● Exercise instructions
Whenever "transition" occurs in a line of the material, list that line.

[Start of Attachment]

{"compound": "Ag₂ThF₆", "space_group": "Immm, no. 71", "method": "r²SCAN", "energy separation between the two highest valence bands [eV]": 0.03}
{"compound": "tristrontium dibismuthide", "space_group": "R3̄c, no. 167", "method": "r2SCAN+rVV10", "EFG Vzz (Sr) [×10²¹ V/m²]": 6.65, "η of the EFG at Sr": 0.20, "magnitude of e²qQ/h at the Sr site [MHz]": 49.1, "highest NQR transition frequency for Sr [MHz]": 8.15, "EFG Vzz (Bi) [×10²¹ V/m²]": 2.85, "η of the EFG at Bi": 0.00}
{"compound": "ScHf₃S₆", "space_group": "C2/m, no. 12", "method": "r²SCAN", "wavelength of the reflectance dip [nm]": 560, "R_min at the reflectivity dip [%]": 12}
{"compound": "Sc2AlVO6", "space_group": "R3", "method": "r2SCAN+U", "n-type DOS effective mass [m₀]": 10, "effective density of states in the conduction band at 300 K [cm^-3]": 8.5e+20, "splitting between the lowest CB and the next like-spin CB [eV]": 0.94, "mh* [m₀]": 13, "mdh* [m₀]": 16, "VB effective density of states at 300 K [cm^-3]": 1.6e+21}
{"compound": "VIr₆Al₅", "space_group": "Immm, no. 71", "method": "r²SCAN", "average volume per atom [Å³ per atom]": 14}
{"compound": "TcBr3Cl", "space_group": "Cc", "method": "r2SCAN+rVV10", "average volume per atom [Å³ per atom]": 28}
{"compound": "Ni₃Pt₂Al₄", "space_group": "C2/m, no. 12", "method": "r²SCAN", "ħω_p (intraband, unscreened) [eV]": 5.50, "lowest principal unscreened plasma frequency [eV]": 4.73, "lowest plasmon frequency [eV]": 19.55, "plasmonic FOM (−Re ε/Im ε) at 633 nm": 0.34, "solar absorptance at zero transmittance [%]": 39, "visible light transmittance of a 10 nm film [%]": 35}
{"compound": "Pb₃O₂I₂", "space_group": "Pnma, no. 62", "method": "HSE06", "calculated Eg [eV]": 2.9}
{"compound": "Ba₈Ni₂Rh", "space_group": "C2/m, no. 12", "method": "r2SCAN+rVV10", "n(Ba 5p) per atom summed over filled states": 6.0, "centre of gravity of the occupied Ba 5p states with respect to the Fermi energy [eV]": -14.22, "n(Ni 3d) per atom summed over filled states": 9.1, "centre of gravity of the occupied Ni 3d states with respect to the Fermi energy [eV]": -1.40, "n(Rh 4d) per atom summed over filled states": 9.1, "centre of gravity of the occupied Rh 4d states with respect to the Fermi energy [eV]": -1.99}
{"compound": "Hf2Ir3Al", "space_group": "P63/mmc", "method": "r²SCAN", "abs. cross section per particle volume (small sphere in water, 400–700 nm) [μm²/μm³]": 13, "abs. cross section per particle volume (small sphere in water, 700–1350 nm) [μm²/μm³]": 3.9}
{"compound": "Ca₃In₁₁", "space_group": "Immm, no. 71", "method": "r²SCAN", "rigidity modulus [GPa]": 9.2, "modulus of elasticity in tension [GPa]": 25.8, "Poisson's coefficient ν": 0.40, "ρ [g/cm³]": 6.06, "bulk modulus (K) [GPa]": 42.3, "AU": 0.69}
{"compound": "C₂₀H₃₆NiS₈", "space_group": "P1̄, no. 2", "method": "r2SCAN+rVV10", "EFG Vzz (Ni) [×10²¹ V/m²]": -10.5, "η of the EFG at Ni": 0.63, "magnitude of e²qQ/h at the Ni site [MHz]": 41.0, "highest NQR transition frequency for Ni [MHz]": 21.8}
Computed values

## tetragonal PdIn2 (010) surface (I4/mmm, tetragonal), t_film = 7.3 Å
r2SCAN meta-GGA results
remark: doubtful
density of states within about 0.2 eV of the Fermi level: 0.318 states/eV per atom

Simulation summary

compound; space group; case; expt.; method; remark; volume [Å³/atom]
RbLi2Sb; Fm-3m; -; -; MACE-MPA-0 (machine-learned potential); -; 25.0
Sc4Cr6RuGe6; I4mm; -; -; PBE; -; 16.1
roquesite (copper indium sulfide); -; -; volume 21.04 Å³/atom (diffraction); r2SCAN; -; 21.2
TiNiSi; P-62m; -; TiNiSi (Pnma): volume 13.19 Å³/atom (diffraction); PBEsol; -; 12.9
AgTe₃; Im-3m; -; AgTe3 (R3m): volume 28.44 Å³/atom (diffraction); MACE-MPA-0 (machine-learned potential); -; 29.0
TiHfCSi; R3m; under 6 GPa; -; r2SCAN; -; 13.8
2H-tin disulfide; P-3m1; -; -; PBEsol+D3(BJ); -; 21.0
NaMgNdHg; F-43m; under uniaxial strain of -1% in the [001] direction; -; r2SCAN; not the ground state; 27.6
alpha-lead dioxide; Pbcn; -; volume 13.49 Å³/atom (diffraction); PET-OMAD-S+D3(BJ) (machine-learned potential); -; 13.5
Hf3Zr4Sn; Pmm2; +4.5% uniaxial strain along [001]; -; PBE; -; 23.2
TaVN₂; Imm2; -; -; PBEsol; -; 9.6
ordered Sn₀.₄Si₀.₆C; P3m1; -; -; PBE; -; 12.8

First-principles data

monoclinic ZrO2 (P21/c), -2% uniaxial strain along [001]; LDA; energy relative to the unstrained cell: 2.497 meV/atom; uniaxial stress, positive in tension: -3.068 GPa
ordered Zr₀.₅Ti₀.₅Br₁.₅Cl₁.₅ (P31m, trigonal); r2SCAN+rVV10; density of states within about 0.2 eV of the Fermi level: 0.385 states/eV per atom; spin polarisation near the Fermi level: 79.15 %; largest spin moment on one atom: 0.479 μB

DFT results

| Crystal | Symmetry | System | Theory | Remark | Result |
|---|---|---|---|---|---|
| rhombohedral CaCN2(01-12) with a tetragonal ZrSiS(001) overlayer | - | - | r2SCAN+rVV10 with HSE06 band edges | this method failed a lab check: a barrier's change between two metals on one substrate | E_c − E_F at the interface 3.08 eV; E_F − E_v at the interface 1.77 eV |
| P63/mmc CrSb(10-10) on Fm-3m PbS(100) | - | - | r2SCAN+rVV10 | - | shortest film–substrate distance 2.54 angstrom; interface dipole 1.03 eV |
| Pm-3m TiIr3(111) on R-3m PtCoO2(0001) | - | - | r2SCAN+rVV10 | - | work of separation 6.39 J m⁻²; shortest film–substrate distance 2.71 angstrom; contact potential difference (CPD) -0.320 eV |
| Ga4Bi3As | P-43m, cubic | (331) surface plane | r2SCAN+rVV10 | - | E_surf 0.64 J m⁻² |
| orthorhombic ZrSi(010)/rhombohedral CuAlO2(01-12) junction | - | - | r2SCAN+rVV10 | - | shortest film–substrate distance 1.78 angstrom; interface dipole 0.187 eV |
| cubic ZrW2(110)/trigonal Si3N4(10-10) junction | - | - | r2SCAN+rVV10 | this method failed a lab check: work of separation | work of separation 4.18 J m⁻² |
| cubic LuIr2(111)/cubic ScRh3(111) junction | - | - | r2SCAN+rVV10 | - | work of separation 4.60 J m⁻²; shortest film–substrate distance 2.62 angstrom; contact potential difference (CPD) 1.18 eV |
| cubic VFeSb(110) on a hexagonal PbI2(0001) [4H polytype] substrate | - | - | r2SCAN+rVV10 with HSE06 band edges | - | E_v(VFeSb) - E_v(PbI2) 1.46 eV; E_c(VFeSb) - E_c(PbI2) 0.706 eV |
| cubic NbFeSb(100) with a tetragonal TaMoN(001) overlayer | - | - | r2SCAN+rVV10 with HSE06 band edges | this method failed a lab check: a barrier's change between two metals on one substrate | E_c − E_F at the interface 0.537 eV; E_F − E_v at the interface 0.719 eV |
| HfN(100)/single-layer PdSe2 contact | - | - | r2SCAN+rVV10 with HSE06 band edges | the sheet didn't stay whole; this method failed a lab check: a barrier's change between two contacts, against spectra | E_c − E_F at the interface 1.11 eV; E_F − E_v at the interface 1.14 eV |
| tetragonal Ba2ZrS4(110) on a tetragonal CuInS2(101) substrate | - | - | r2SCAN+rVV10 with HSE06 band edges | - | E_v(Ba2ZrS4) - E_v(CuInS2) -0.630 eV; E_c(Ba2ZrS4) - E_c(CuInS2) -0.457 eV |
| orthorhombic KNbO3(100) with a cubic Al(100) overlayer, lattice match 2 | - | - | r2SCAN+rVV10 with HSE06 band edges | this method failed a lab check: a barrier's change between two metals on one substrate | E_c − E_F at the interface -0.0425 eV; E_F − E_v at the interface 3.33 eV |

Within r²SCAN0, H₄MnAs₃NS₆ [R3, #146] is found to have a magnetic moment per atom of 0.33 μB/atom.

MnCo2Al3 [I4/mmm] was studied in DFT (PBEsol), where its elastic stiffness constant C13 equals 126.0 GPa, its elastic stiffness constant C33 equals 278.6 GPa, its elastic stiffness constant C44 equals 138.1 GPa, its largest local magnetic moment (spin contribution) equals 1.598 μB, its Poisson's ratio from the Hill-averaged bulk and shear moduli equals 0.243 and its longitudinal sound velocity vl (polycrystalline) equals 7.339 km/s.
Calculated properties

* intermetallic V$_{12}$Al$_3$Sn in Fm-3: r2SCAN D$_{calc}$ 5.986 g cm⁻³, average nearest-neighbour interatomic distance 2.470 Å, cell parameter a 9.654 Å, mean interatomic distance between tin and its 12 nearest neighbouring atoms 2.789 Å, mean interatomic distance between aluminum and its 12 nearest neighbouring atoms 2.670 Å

[End of Attachment]

● Exercise answer
{"compound": "tristrontium dibismuthide", "space_group": "R3̄c, no. 167", "method": "r2SCAN+rVV10", "EFG Vzz (Sr) [×10²¹ V/m²]": 6.65, "η of the EFG at Sr": 0.20, "magnitude of e²qQ/h at the Sr site [MHz]": 49.1, "highest NQR transition frequency for Sr [MHz]": 8.15, "EFG Vzz (Bi) [×10²¹ V/m²]": 2.85, "η of the EFG at Bi": 0.00}
{"compound": "C₂₀H₃₆NiS₈", "space_group": "P1̄, no. 2", "method": "r2SCAN+rVV10", "EFG Vzz (Ni) [×10²¹ V/m²]": -10.5, "η of the EFG at Ni": 0.63, "magnitude of e²qQ/h at the Ni site [MHz]": 41.0, "highest NQR transition frequency for Ni [MHz]": 21.8}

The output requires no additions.